To determine the causes of the current socio-economic crisis of the United States and to draw appropriate political conclusions, it is essential to understand how the system evolved toward its present condition. Accumulation and Power helps provide this understanding by showing how the development of corporate enterprises and the corresponding emergence of a class structure composed primarily of capitalists and wage laborers caused fundamental metamorphoses in the processes of competition, aggregate-demand determination, and state policy making. Richard Du Boff demonstrates that although this transformation entailed an unprecedented development of productive capacity, the end result was a system in which the socially-rational utilization of this productive capacity conflicts with the overriding objective of the capitalist class: "to maintain control over the profit-making environment and to keep unwelcome incursions into it bottled up." (p. 125)

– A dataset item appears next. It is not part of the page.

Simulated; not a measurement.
{"title": "The residual resistivity of Mo3Si (A15) with Mo on sites of Si, 6.2 for each 100 of all its sites, which is 25% of its Si sites", "composition, at.%": {"Si": 18.8, "Mo": 81.2}, "the perfect crystal": "Mo3Si (A15), Pm-3n (223)", "series": ["The residual resistivity of Mo3Si (A15) with Mo on sites of Si", "The residual resistivity of Mo3Si (A15) with defects, about 6 for each 100 of all the crystal's sites", "The residual resistivity of silicides with the other element on sites of Si, about 6 for each 100 of all the crystal's sites"], "method": "The Kubo–Greenwood formula, summed by our own script on the levels and velocities of plane-wave PAW DFT in VASP 6.6.1, in r²SCAN, PBEsol and LDA, all on structures that PBEsol relaxed at 400 eV on 2×2×2 k-points. Each method has one self-consistent run on each cell, on 8 other inequivalent k-points, at 400 eV, with a Gaussian smearing of 0.1 eV and the PBE PAW datasets Si and Mo. The runs have no spin, and no moments were tried. A periodic cell conducts perfectly by itself, so each one's conductivity, as a mean over directions, was summed with an added scattering rate η of 0.1 to 0.5 eV (a Lorentzian's half width), and fitted to 1/(ρ + aη) + cη. The result is the cells' mean ρ, and the extrapolation is our own. The atoms are at rest, so it leaves out phonons, as well as grain boundaries, surfaces, spin–orbit coupling and localisation beyond the cell.", "structures found by": "Three supercells of different shapes each had 48 Si and 144 Mo sites. In each, 12 random Si atoms were replaced by Mo. Each cell was shaken and relaxed on the learned potential PET-MAD, and PBEsol then relaxed its atoms and its cell. The disorder is frozen in, and wasn't annealed. We didn't calculate whether the crystal would hold so much, or would hold it in this form, so a real film may instead have other defects, clusters or a second phase.", "our tests": "We compared about 250 of our results with about 3 defects for each 100 sites, in PBEsol, with the dilute limit by another method and program, which they needn't match exactly. In hosts with ample carriers, 186 defects with no spin gave a median of 0.97 times that limit, with four fifths between 0.67 and 1.26 times, and all between 0.3 and 2.5. Another 26 weak scatterers, whose limit is under 5 µΩ·cm, gave 0.8 to 2.3 times, and seven with moments 0.9 to 1.5. In semimetals and other hosts with few carriers, 30 gave 0.2 to 3.4 times. That leaves out the cases that we call unresolved, and no larger amount was compared. The functionals share these errors, so their spread is no bound on them.", "lab check": "Its check against measurements still lacks three alloys of nickel. On the other 18 crystals, with 2 to 26% of vacancies or solutes, r²SCAN was off by a factor of 1.33 on average, where our limit for passing is 1.35. It gave 0.6 to 1.3 times the measured value, but 3.5 times for one nitride whose perfect crystal is unstable. It put in the right order all nine pairs that differ only in amount, and whose measured values differ by over 20%. None had interstitials or exchanged atoms, and none was of NiAl, TiN, Ru, Mo, Rh or Ir.", "results": {"r²SCAN": {"the residual resistivity, in µΩ·cm": 71.4, "the same from each cell alone, µΩ·cm": [75.4, 72.4, 66.5], "the same from η of 0.2 to 0.6 eV, µΩ·cm": 72.6, "the same for the perfect crystal, which should give zero, µΩ·cm": 2.9, "states at the Fermi level, per eV and atom": 0.56, "the perfect crystal's states there": 0.41}, "PBEsol": {"the residual resistivity, in µΩ·cm": 71.9, "the same from each cell alone, µΩ·cm": [75.3, 73.0, 67.4], "the same from η of 0.2 to 0.6 eV, µΩ·cm": 72.6, "the same for the perfect crystal, which should give zero, µΩ·cm": 3.2, "states at the Fermi level, per eV and atom": 0.6, "the perfect crystal's states there": 0.43}, "LDA": {"the residual resistivity, in µΩ·cm": 71.1, "the same from each cell alone, µΩ·cm": [74.5, 72.5, 66.5], "the same from η of 0.2 to 0.6 eV, µΩ·cm": 71.8, "the same for the perfect crystal, which should give zero, µΩ·cm": 3.2, "states at the Fermi level, per eV and atom": 0.6, "the perfect crystal's states there": 0.43}}, "the methods' range, as % of their mean": 1, "the resistivity over the number of defects for each 100 of all the sites, µΩ·cm": {"r²SCAN": 11, "PBEsol": 12, "LDA": 11}, "each element's rough share of the states at the Fermi level within the atoms' spheres, in r²SCAN, %": {"Si": 1, "Mo": 99}, "the relaxed cells, in PBEsol": {"density, g/cm³": 9.48, "the perfect crystal's density, g/cm³": 9.2, "swelling over the perfect crystal with as many sites, % by volume (unsure by 0.5 points or more)": 2.3, "the largest principal strain of any cell against the perfect crystal, at equal volumes, % (unsure by up to 2 points)": 0.1, "rms move of the atoms from their sites, Å": 0.03, "shortest and typical distance from an atom of the first element to the nearest of the second, Å": {"Si–Si": [4.19, 4.21], "Si–Mo": [2.68, 2.7], "Mo–Mo": [2.4, 2.43]}}, "the first cell": {"vectors, Å": [[0.001, -9.774, -9.773], [0.003, -9.777, 9.776], [-14.644, 0.002, -0.001]], "atoms, Å": [["Si", -7.32, -12.22, 2.45], ["Si", -9.76, -14.67, -0.01], ["Si", -7.31, -7.33, -2.44], ["Si", -9.76, -9.79, -4.89], ["Si", -7.33, -7.32, 2.45], ["Si", -9.75, -9.77, 0.0], ["Si", -7.32, -7.33, 7.33], ["Si", -7.32, -12.21, 7.34], ["Si", -7.35, -12.21, -7.33], ["Si", -9.77, -4.88, 0.02], ["Si", -7.33, -12.22, -2.45], ["Si", -9.77, -4.89, 4.88], ["Si", -9.77, -0.01, 0.0], ["Si", -2.43, -12.22, 2.47], ["Si", -4.88, -14.67, 0.01], ["Si", -2.45, -7.31, -2.44], ["Si", -4.89, -9.76, -4.9], ["Si", -2.42, -7.35, 2.45], ["Si", -2.44, -7.35, 7.33], ["Si", -4.87, -9.78, 4.89], ["Si", -2.43, -12.21, 7.32], ["Si", -4.87, -14.64, 4.89], ["Si", -4.89, -9.76, 9.76], ["Si", -12.21, -12.23, 2.46], ["Si", -14.64, -14.68, 0.01], ["Si", 0.0, -9.77, -4.91], ["Si", -12.2, -7.32, 2.46], ["Si", -12.21, -17.11, -2.44], ["Si", -0.01, -9.78, 4.9], ["Si", -12.21, -12.2, 7.34], ["Si", 0.0, -14.64, 4.89], ["Si", -12.2, -2.44, 2.43], ["Si", -14.63, -4.87, 0.0], ["Si", -14.62, -4.9, 4.88], ["Si", -12.21, -17.12, 2.42], ["Si", -14.64, -9.78, 9.76], ["Mo", -9.78, -12.22, 1.24], ["Mo", -9.77, -12.21, 3.66], ["Mo", -7.34, -11.02, 0.01], ["Mo", -7.32, -13.45, 0.02], ["Mo", -6.1, -14.64, 2.46], ["Mo", -8.55, -14.64, 2.42], ["Mo", -9.72, -7.37, -3.66], ["Mo", -9.73, -7.32, -1.21], ["Mo", -7.29, -6.11, -4.87], ["Mo", -7.33, -8.56, -4.87], ["Mo", -6.11, -9.78, -2.47], ["Mo", -8.54, -9.79, -2.42], ["Mo", -9.77, -7.32, 1.24], ["Mo", -9.77, -7.31, 3.66], ["Mo", -7.34, -6.12, 0.01], ["Mo", -7.33, -8.53, 0.0], ["Mo", -6.12, -9.78, 2.49], ["Mo", -8.52, -9.77, 2.41], ["Mo", -9.75, -9.76, 4.88], ["Mo", -9.77, -7.32, 6.12], ["Mo", -9.75, -17.11, -1.22], ["Mo", -7.36, -6.12, 4.89], ["Mo", -7.29, -8.54, 4.9], ["Mo", -6.11, -9.78, 7.32], ["Mo", -8.53, -9.77, 7.36], ["Mo", -9.75, -4.91, -4.88], ["Mo", -9.76, -12.21, 6.12], ["Mo", -9.76, -2.43, -1.24], ["Mo", -7.29, -11.01, 4.89], ["Mo", -7.3, -13.42, 4.88], ["Mo", -6.12, -4.87, -2.47], ["Mo", -8.53, -4.88, -2.4], ["Mo", -9.78, -2.44, 1.21], ["Mo", -9.78, -12.22, -6.11], ["Mo", -7.32, -1.22, 0.0], ["Mo", -7.36, -3.65, 0.0], ["Mo", -6.11, -4.88, 2.45], ["Mo", -8.54, -4.88, 2.44], ["Mo", -9.74, -12.22, -3.67], ["Mo", -9.72, -12.24, -1.21], ["Mo", -7.34, -10.99, -4.9], ["Mo", -7.37, -13.43, -4.89], ["Mo", -6.11, -14.66, -2.42], ["Mo", -8.54, -14.66, -2.44], ["Mo", -7.35, -17.1, 2.45], ["Mo", -9.8, -17.12, 1.21], ["Mo", -9.81, -7.37, -6.11], ["Mo", -7.33, -15.89, -0.03], ["Mo", -7.32, -18.34, -0.03], ["Mo", -6.1, -9.78, -7.34], ["Mo", -8.56, -9.81, -7.35], ["Mo", -4.88, -12.24, 1.24], ["Mo", -4.87, -12.2, 3.67], ["Mo", -2.44, -11.0, 0.05], ["Mo", -2.43, -13.45, 0.06], ["Mo", -1.2, -14.65, 2.46], ["Mo", -3.67, -14.65, 2.46], ["Mo", -4.88, -7.32, -3.66], ["Mo", -4.88, -7.31, -1.22], ["Mo", -2.44, -6.09, -4.87], ["Mo", -2.45, -8.57, -4.87], ["Mo", -1.21, -9.74, -2.46], ["Mo", -3.66, -9.74, -2.45], ["Mo", -4.9, -9.79, 0.01], ["Mo", -4.88, -7.33, 1.24], ["Mo", -4.88, -7.37, 3.65], ["Mo", -2.4, -6.12, 0.01], ["Mo", -2.45, -8.55, 0.01], ["Mo", -1.22, -9.77, 2.48], ["Mo", -3.64, -9.77, 2.48], ["Mo", -4.88, -7.36, 6.12], ["Mo", -4.88, -17.11, -1.22], ["Mo", -2.4, -6.11, 4.9], ["Mo", -2.43, -8.55, 4.9], ["Mo", -1.22, -9.78, 7.32], ["Mo", -3.66, -9.77, 7.32], ["Mo", -4.86, -12.21, 6.12], ["Mo", -4.88, -2.41, -1.24], ["Mo", -2.44, -11.0, 4.9], ["Mo", -2.43, -13.44, 4.88], ["Mo", -1.22, -4.87, -2.45], ["Mo", -3.65, -4.88, -2.48], ["Mo", -2.45, -2.46, 2.43], ["Mo", -4.88, -4.87, -0.01], ["Mo", -4.92, -2.43, 1.21], ["Mo", -4.92, -12.19, -6.11], ["Mo", -2.45, -1.21, -0.03], ["Mo", -2.4, -3.66, -0.04], ["Mo", -1.21, -4.92, 2.44], ["Mo", -3.65, -4.92, 2.44], ["Mo", -2.46, -12.21, -2.42], ["Mo", -4.88, -14.66, -4.88], ["Mo", -4.92, -12.18, -3.67], ["Mo", -4.92, -12.27, -1.22], ["Mo", -2.46, -10.99, -4.92], ["Mo", -2.4, -13.44, -4.88], ["Mo", -1.21, -14.7, -2.45], ["Mo", -3.66, -14.71, -2.41], ["Mo", -2.41, -17.09, 2.45], ["Mo", -4.89, -17.09, 1.21], ["Mo", -4.88, -7.32, -6.1], ["Mo", -2.44, -15.88, -0.03], ["Mo", -2.44, -18.34, -0.04], ["Mo", -1.2, -9.78, -7.36], ["Mo", -3.67, -9.74, -7.36], ["Mo", -14.63, -12.24, 1.23], ["Mo", -14.64, -12.21, 3.67], ["Mo", -12.15, -11.0, 0.03], ["Mo", -12.2, -13.46, 0.03], ["Mo", -10.98, -14.68, 2.41], ["Mo", -13.43, -14.67, 2.46], ["Mo", -12.2, -7.32, -2.45], ["Mo", -0.04, -7.32, -3.67], ["Mo", -0.01, -7.27, -1.22], ["Mo", -12.23, -6.1, -4.91], ["Mo", -12.19, -8.57, -4.91], ["Mo", -10.97, -9.78, -2.43], ["Mo", -13.43, -9.78, -2.49], ["Mo", -14.62, -9.77, -0.01], ["Mo", -14.61, -7.32, 1.23], ["Mo", -14.63, -7.34, 3.66], ["Mo", -12.2, -6.1, 0.03], ["Mo", -12.16, -8.55, 0.03], ["Mo", -11.0, -9.77, 2.43], ["Mo", -13.41, -9.78, 2.5], ["Mo", -14.64, -7.36, 6.11], ["Mo", -0.01, -17.12, -1.22], ["Mo", -12.2, -6.11, 4.89], ["Mo", -12.22, -8.54, 4.91], ["Mo", -10.99, -9.77, 7.36], ["Mo", -13.42, -9.78, 7.33], ["Mo", -0.02, -12.2, 6.11], ["Mo", -0.01, -2.42, -1.22], ["Mo", -12.22, -11.01, 4.91], ["Mo", -12.22, -13.44, 4.89], ["Mo", -10.98, -4.85, -2.41], ["Mo", -13.43, -4.83, -2.46], ["Mo", -14.6, -2.44, 1.21], ["Mo", -14.59, -12.22, -6.1], ["Mo", -12.21, -1.21, -0.01], ["Mo", -12.21, -3.66, 0.0], ["Mo", -10.98, -4.88, 2.44], ["Mo", -13.42, -4.88, 2.45], ["Mo", -12.2, -12.23, -2.44], ["Mo", -0.01, -12.21, -3.68], ["Mo", -14.64, -12.27, -1.22], ["Mo", -12.18, -10.98, -4.92], ["Mo", -12.19, -13.45, -4.91], ["Mo", -10.97, -14.69, -2.45], ["Mo", -13.44, -14.7, -2.46], ["Mo", -14.61, -17.11, 1.2], ["Mo", -14.6, -7.33, -6.09], ["Mo", -12.21, -15.88, -0.02], ["Mo", -12.21, -18.33, -0.02], ["Mo", -10.97, -9.77, -7.36], ["Mo", -13.44, -9.78, -7.35]]}, "run_times": ["relaxations with the learned potential PET-MAD, and not DFT, 4 runs (192 atoms): 18 to 28 s each on 4 vCPUs (Intel Xeon).", "PBEsol relaxation, in VASP, 4 runs (192 atoms): 660 to 1,714 s each on 32 vCPUs (AMD EPYC).", "r²SCAN single point with optical matrix elements, in VASP, 6 runs (192 atoms): 1,639 to 3,296 s each on 32 vCPUs (AMD EPYC, Intel Xeon).", "PBEsol single point with optical matrix elements, in VASP, 6 runs (192 atoms): 1,193 to 2,634 s each on 32 vCPUs (AMD EPYC, Intel Xeon).", "LDA single point with optical matrix elements, in VASP, 6 runs (192 atoms): 816 to 2,752 s each on 32 vCPUs (AMD EPYC, Intel Xeon)."]}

He starts by charting how even in the years before 1840, the U.S. economy began "to trace out sharper capitalist profiles," as competition among small businesses and commercial capitalists interacted with pre-existing inequalities in wealth to produce a growing "social distance between rich and poor ... [and] the first signs of a new class of wage-earners." (p. 16) Early economic growth was driven by spurts of exports, substitution of domestic manufactures for imports, rising farm productivity in the West, and a "commercial revolution" involving the "decline of the general merchant" in favor of specialized traders, shippers, and financial capitalists. Du Boff shows that this growth phase was accelerated by state governments' construction of harbors, canals, and roads, and by state sanctioning of legal "devices like the chartered corporation" which increased the financial resources available to commercial capitalists. The rate and sectoral pattern of development were also heavily influenced by political upheavals such as the French Revolution and Napoleonic wars (a boon to U.S. shipping and export interests) and the 1807 Embargo Act implemented by Jefferson in response to the British-French blockade (which encouraged import substitution in manufacturing).

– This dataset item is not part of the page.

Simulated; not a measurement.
{"film": "amorphous In–Zn oxide (In:Zn = 1:5)", "defect": "a proton", "series": "Protons in whole cells of amorphous In–Ga–Zn oxides, from film to film", "method": "Plane-wave PAW DFT in our DFT code, at the one k-point (¼, ¼, ¼) and at the film's own fixed lattice. r²SCAN found the structures, with the middle of a smooth cutoff at 330 eV in the searches and then at 540 eV. HSE06, DD-PBE0 and HISS are single points at those structures, at 510 eV. DD-PBE0 has 1/ε∞ = 0.253 of exact exchange, by the film's calculated ε∞, and HISS is a double range-separated hybrid. An even number of electrons was relaxed without spin, and then tested for a lower magnetic state in r²SCAN, but not in the hybrids. \"HSE06, relaxed\" has each structure converged again in HSE06. The search alone was at the k-point (½, ½, ½). A site is named by the metals about its O in the perfect film. The proton was relaxed from three starts on every O, and from more on the lower ones, with no anneal of the film. The hydride was relaxed in holes throughout the cell, and again about the lowest. A minimum or a hop wasn't kept if its atoms that move over 0.5 Å are 20 or more, and form a chain across the cell, and so join their own images. A glass can relax for good when it's disturbed. So at low or limiting minima the defect was undone and the film relaxed, and any gain of over 0.05 eV was added back there, and at each minimum that is nearer to that film than to the first. That test can miss a gain, so a low site may still owe some of its depth to one. It can also find a gain that a form hadn't taken, which puts that form too high. At −1, H was also searched throughout the cell as a hydroxyl beside two electrons that metals trap, mostly by drawing two metals together as the O between them made way. That search was at (¼, ¼, ¼), and passed over any form whose undoing left the glass itself lower. Each such form has its own correction for images. It had no hops, so how fast it arises is unknown. Hops between those minima were then tried in rounds, the likeliest to carry the flow first, by nudged elastic bands or from guessed saddles, and each saddle was converged and relaxed down both sides. It gets the lesser of their gains, and lies no lower than either. A converged elastic band also joins its own ends, at its top, and a low one that failed to was run longer, with twice the images. The long-range barrier is the top of the lowest way that was found from a site to its own periodic image, over the cell's lowest site, without the zero-point energy. The diffusivity D is that of one defect in equilibrium on the whole periodic network, as the mean of three axes. The search aims at the lowest way in any direction, so D is often that of one channel, which repeats from cell to cell. Rates are from harmonic transition-state theory with quantum modes, times Skodje and Truhlar's tunnelling factor for a parabolic barrier. A prefactor is the rate over exp(−barrier/kT), so it includes the zero-point energy, which the barrier leaves out. Every method's rate has r²SCAN's prefactor, in which any other mode within 15 cm⁻¹ of zero counts as 15. The modes are the whole cell's, at the search's settings. A site's share of the time includes its vibrations' free energy, and a rate from the lowest site counts only for that site's share. Only the sites and saddles that matter most were converged at 540 eV, and have their own hybrids and modes. The rest keep the search's energies, moved as those moved on average, though a hybrid can reorder them by a few tenths of an eV. A missed hop would make D too low, and a missed deeper site too high. A real film also has rarer and deeper sites than one cell, and other defects that trap, so fewer defects should move more slowly there. A formation energy has the Fermi level at the same method's conduction edge, with the atoms at rest, counts O from ½O₂ and H from ½H₂, and has Kumagai and Oba's correction for a charge's images, as the mean over the cell's converged structures at that charge. The level is the Fermi level at which the lowest forms that were found at the two charges tie, wherever they lie in the cell. It's counted from that edge, so one in the gap is negative. D at the edge is for the Fermi level at the conduction edge, if the proton freely becomes the cell's lowest hydride or, where that was searched, its lowest hydroxyl beside two trapped electrons, which are assumed not to move. It counts H's own three modes in each. A hydride can in fact hop, which may raise it by several decades where the (+1/−1) level is in the gap, while a lower form at −1 would lower it. In, Ga and Zn count as bonded to O within 2.65, 2.35 and 2.5 Å, and to H within 2.45, 2.2 and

In the 1840s capitalist development began to enter a more "revolutionary phase" in which "epoch-making innovations" such as the railroad, telegraph, and steam power created unprecedented opportunities for those with access to investible surplus to employ wage labor in order to make a profit. During this "Grand Traverse" of the U.S. economy there was also still ample room for capital accumulation to expand at the expense of its domestic non-capitalist environment. Hence "the economy's capacity for absorbing additional capital was very large compared to its ability to create and mobilize savings." (p. 42) New avenues arose for making financial profits by channeling personal and enterprise savings (both foreign and domestic) toward investing enterprises, and through the issuing and trading of financial assets in the emerging stock and bond markets.

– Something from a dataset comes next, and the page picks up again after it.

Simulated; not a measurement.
{"formula": "YAgMgF6", "space_group": "P4_2nm", "property": "point defect", "of": {"defect": "Y vacancy"}, "method": {"name": "r²SCAN supercell at one k-point, searched from several starting structures in PBEsol, corrected for its size, and set against HSE06's band edges", "program": "VASP 6.6.1, with our DFT code for the band edges and the permittivity, and pydefect 0.10.1 for the correction"}, "notes": ["Charges from +1 to −3 were calculated, in a supercell of 72 atoms whose images lie 10.2 Å apart. There, at one mean-value k-point, away from Γ, VASP relaxed 20 defect structures with PBEsol, and then, with r²SCAN, the best at each charge that the defect held. A relaxation stops, often at its first step in the second functional, once it is predicted to gain under 4 meV more in the first or 8 meV in the second, and that gain is counted. One that runs out of steps may have up to 50 meV left. The size correction (after Kumagai and Oba) uses a static permittivity of 6.0 to 7.1 by axis.", "Each charge's spin was chosen at a k-point that splits degenerate levels, and in PBEsol unless another came close there, so a higher one may be the true one. Only the nearest neighbours are listed, so longer bonds may be left out.", "The remaining notes are on the crystal's structure and ground state.", "r²SCAN puts Cu's and Ag's filled d levels too high, so such a compound's gap is typically 1 to 2 eV too narrow, and can close."], "caution": "Some of these results are doubtful; see the notes after them.", "structure": {"cell": {"a": 5.111, "c": 10.054}, "sites": [["Ag", "2a", 0, 0, 0], ["Y", "2a", 0, 0, 0.3283], ["Mg", "2a", 0, 0, 0.6669], ["F", "4c", 0.1736, 0.1736, 0.5092], ["F", "4c", 0.2011, 0.2011, 0.8031], ["F", "4c", 0.2267, 0.2267, 0.1856]], "relaxed_in": "r²SCAN", "starting_structure": "a calculated one from the Alexandria database"}, "values": {"stable_charges": null, "transition_levels": null, "formation_energy_with_fermi_level_at_valence_band_top_eV": null, "formation_energy_with_fermi_level_in_mid_gap_eV": null}, "ground_state": {"method": "r²SCAN", "program": "our DFT code", "energy_above_hull_meV_per_atom": 92, "magnetic_order": "none"}, "notes_on_the_results": {"notes": ["The band edges are HSE06's, by our DFT code, 4.9 eV apart. Aligned by the mean electrostatic potential, HSE06's valence-band top lies 1.09 eV below r²SCAN's, and its conduction-band bottom 0.52 eV above r²SCAN's, whose gap is 3.31 eV with the supercell's settings. Unless it is said below, a deep level stays put while those edges move, so its depth changes by that edge's shift.", "The defect's levels aren't settled, since at a charge of +1, 0 and −1 a run didn't finish or didn't settle.", "The study goes on without counting those runs of the defect, so none of the numbers below is settled. That leaves no calculated state at a charge of +1 and 0, though one there may be stable. It may lie far lower, so any formation energy below may be far too high, and any charge beyond those that were calculated is a guess. As the Fermi level rises through the gap, the defect's charge goes from 0 to −1, then −2, then −3. (0/−1) isn't settled: at a charge of 0, a state that holds its hole may be missing. (−1/−2) lies 1.40 eV above the valence-band top and 3.53 eV below the conduction-band bottom. (−2/−3) lies 2.42 eV above the valence-band top and 2.51 eV below the conduction-band bottom. It isn't known whether the defect can turn positive.", "At a charge of −3, one F atom nearby moves 1.5 Å away from the site, and then has 1 Mg at 1.92 Å, 1 Ag at 2.31 Å and 1 Y at 2.41 Å, while one other F atom moves 1.5 Å away from the site. At a charge of −2, with one unpaired electron and 48% of the atoms' spin on one Ag, one Ag atom nearby moves 1.5 Å towards the site, and then has 3 F at 2.14 to 2.56 Å, while 2 other Ag atoms move 1.3 to 1.5 Å towards the site. At a charge of −1, with two unpaired electrons, one Ag atom nearby moves 1.4 Å towards the site, and then has 3 F at 2.12 to 2.55 Å, while 2 other Ag atoms move 1.3 to 1.4 Å towards the site.", "Formation energy, not settled: −1.60 eV with the Fermi level in mid-gap (1.72 eV or less at the valence-band top and −9.00 eV at the conduction-band bottom), under the conditions of growth that favour the defect most, with a chemical potential, counted from the element at 0 K, of −13.10 eV for Y, in equilibrium with solid YAgF₄ (structure by analogy), solid AgF₂ from the Materials Project and solid YF₃ from the Materials Project. Under the conditions that favour it least, it costs 1.76 eV more. Where the energy is below zero, the defect would form until it had moved the Fermi level. These energies put the crystal 92 meV per atom above its competing phases of other formulas, so it is taken as level with them, which narrows the chemical potentials' range or fixes them.", "At a charge of −2 the defect can capture an electron from the conduction-band bottom, which frees 2.51 eV. Its luminescence isn't settled, since its levels aren't, so these numbers are only for information. The atoms then move, by 10.1 amu^½ Å in mass-weighted distance, and give 1.29 eV to phonons, so the emission peaks at 1.22 eV. Of that relaxation, 0.77 eV is the correction for the cell's size, mostly for the ions' polarisation beyond it. The motion and its forces are only those within the cell. By the forces that set off that motion, the phonons' mean energy is 52 meV, and so the Huang–Rhys factor is 25. That makes the band 0.61 eV wide at half its height in the cold, and 0.70 eV at 300 K. The two states' parabolas cross 0.29 eV up, which is the classical barrier to capture without light. Any error in HSE06's gap passes into these energies.", "At a charge of +1, 0 and −1 at least one starting structure didn't settle, or rearranged the whole cell, and is left out. At a charge of −1 or above, the vacancy's holes can bond the anions around it in many ways. So further starting structures brought those anions together, or moved one towards the empty site. The most promising new structures, if any, were also relaxed in r²SCAN, and count where it finds them clearly lower. A still lower one isn't ruled out."], "on_the_method": {"known_error": "This sort of defect wasn't checked systematically, but donors' levels deeper than 0.1 eV were 0.4 eV from measured ones on average, and anion vacancies' 0.6 eV; formation energies were 0.5 eV off for Schottky and Frenkel pairs, nearly all in halides, and a like calculation of neutral oxygen vacancies was 0.8 eV off."}}, "run_times": {"this_property": ["Our DFT code, r²SCAN single point (18 atoms, 75 k-points): 9 s on 4 vCPUs (Intel Xeon).", "Our DFT code, HSE06 single point with band energies (18 atoms, 18 k-points, bands at 1 k-point): 32 s on 16 vCPUs (AMD EPYC).", "Our DFT code, r²SCAN single point with band energies (18 atoms, 64 k-points, bands at 4 k-points): 12 s on 4 vCPUs (Intel Xeon).", "Our DFT code, r²SCAN DFPT Γ-point phonons, permittivity and Born charges with their ground state (18 atoms, 75 k-points, further k-points of its own for the field's response): 54 s on 16 vCPUs (AMD EPYC).", "pydefect, finite-size charge corrections, 11 runs: 1 to 3 s each on 4 vCPUs, summing to 22 s.", "Its runs, timed or not, include those on the perfect crystal, and any on an element, but not those behind its hull of competing phases."]}}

Capitalist development thus entailed a fierce competitive struggle over access to "the newer positions of power created by the continual revolutionizing of society's means of production," a struggle resulting in "gross inequalities" in control over production and investment. (pp. 8-9) Crucial to this process were state policies such as open immigration (accommodating capitalist demands for an exploitable, ethnically-divided labor force) and the repeated deployment of armed forces to complete the suppression of indigenous Americans and to put down strikes. Du Boff demonstrates how the capitalists participating in this struggle often relied on weapons that fall outside the mainstream vision of competitive efficiency - including bribing competitors' employees to sabotage their operations, merging firms to take advantage of pure market power (even when this conflicted with productive and administrative efficiency), and unequal access to various state subsidies (including but not limited to tariff protection). The initial advantages gained in this warlike competition largely determined which capitalists were eventually to concentrate their power "in small numbers of very large business firms." (p. 9)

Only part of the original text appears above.